Basically, the devil is in the details when it comes to successful wind development in the current market. Case in point: a wind project could be curtailed five percent of the time, but perhaps it is in the middle of the night when power demand is low so it’s worth next to nothing. The scenario can lead to a much different result than when the reverse is true.
“We found that we get better predictions when we consider cost for power, congestion constraints, and the wind resource simultaneously,” says Olbeter. “This multi-dimensional analysis lets a developer anticipate the margins on a hedge and puts them in an advantageous position.”
Hedge agreements, which are becoming more typical in the wind industry, aim to offset the risk of adverse costs or expected energy changes. Hedges typically rely upon a set cost or “strike price” per kilowatt-hour of energy produced by a wind farm, which is negotiated between a developer or wind-farm owner and a power purchaser or utility. It is a type of middle-ground agreement that accounts for the variability of power produced and cost certainty. So, should the market cost for energy decrease at the time of sale, the hedge provider pays the difference, and vice versa.

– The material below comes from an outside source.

Simulation summary

With r²SCAN, against HSE06's band edges, we obtain for a H_i center in HgCdTeSe (space group R3m, no. 160) a formation energy of interstitial H⁺ at the valence-band top of 0.92 eV.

There are two main points of risk for developers related to hedges. Olbeter explains: “The first is called basis risk, which represents the potential difference in price between the node and hub.” The nod is where a project connects to the gird, and the hub is where power is liquidated and sold. “The price between the two locations can vary significantly, and is typically due to transmission constraints on the system such as congestion.”
The price difference means that if power is sold at the node for $20 but the hub is trading at $30, then a developer somehow needs to make up that difference. “The ability to get to reach the hub price raises risk levels for wind developers because there is uncertainty between where and when power is placed on the grid, and where and when it’s getting to that liquid hub,” he adds.
The second point relates to how much wind will be generated. Wind resources are typically evaluated on a probability scale between a P50 and a P95, or P99, which is the probability of hitting a particular power production. “Banks or investors may commit to P90 or P95, but most likely it will be a conservative level of the predicted output. This introduces another form of risk called volume risk. It leaves a developer with a portion of wind uncovered by a contract, which potentially makes financing more challenging.”
ICF has advised clients on hedges and found ways to reduce downside risk by up to 20% and improve expected upside by 5%. “Good analytics can improve expected return, and reduce overall risk by changing even just a few hours of committed power over the course of a year — which can potentially make an uneconomic project viable,” he says.
A successful developer typically includes inputs for congestion and curtailment, and recognizes that neither are a cause for dispositive circumstances. “So just because a project come with certain constraints or some curtailment does not necessarily devalue the wind farm. Such events must be understood within their proper context. And good analytics can assist wind projects in getting built and generating revenue to full capacity,” Olbeter says.